| What you should do |
The required response is the number of lines in the entries that include the word "point", with nothing added.

***** Dataset records

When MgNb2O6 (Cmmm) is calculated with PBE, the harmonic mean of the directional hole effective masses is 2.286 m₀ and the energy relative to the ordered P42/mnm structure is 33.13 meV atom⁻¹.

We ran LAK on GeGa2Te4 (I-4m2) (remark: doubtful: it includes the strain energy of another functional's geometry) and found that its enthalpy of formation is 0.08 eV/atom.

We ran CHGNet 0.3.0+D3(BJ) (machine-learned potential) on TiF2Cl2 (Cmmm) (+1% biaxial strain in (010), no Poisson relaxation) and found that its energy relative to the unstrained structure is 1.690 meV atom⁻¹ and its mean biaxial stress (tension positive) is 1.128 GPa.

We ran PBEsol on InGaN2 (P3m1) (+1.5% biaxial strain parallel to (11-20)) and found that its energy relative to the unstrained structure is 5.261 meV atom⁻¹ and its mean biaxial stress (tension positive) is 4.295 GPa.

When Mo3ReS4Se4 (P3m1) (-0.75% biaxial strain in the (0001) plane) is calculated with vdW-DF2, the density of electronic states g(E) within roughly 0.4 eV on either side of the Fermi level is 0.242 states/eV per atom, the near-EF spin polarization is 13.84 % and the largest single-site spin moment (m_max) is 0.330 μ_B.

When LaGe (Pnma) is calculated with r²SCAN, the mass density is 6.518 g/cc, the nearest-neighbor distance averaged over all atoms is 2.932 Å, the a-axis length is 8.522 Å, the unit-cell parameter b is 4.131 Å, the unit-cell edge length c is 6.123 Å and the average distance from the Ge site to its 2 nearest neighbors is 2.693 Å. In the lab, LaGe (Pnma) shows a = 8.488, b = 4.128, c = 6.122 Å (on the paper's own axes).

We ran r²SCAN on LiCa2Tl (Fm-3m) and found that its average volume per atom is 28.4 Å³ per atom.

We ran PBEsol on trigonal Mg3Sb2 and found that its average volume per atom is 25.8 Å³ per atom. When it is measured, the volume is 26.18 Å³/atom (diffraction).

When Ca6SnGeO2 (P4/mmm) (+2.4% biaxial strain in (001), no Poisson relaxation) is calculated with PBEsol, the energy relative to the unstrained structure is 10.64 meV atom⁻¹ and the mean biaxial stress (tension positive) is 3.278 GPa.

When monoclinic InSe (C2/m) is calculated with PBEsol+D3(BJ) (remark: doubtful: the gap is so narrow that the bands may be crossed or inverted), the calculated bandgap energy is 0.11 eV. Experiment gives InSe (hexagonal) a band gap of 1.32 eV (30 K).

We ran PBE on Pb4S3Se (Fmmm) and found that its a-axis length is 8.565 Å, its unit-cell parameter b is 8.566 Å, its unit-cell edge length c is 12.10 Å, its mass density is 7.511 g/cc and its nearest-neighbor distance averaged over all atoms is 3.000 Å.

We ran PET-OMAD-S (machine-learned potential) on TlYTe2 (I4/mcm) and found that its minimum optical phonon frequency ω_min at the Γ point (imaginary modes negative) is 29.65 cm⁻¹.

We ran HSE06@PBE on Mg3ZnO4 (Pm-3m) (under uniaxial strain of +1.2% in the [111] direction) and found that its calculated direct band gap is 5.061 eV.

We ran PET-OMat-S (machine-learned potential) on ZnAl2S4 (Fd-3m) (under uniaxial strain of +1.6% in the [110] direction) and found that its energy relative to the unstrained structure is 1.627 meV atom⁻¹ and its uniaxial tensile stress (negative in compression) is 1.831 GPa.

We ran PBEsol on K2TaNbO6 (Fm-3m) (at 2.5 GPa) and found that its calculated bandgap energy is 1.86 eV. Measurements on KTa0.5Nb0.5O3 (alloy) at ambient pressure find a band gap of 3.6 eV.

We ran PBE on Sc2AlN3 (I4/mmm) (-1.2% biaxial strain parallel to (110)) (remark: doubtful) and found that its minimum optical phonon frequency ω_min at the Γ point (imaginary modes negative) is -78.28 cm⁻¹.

**********
***** Dataset records

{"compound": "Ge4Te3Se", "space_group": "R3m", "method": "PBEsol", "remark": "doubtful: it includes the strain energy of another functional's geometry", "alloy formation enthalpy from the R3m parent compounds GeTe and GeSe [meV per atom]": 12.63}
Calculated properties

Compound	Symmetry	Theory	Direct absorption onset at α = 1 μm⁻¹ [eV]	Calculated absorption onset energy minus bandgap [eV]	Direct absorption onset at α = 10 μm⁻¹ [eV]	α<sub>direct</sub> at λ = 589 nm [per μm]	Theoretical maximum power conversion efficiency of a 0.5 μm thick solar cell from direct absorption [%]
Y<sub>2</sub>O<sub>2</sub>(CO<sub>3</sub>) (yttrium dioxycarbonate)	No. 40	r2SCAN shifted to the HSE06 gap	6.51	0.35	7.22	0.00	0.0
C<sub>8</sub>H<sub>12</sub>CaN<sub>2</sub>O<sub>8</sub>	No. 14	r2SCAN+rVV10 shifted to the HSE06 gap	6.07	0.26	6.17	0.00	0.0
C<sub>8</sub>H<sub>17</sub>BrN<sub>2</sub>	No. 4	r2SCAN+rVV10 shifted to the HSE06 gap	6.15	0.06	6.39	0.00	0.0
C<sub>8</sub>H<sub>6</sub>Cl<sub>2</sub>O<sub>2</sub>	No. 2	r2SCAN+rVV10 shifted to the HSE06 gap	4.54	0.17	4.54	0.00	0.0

**********

| Exercise result |
2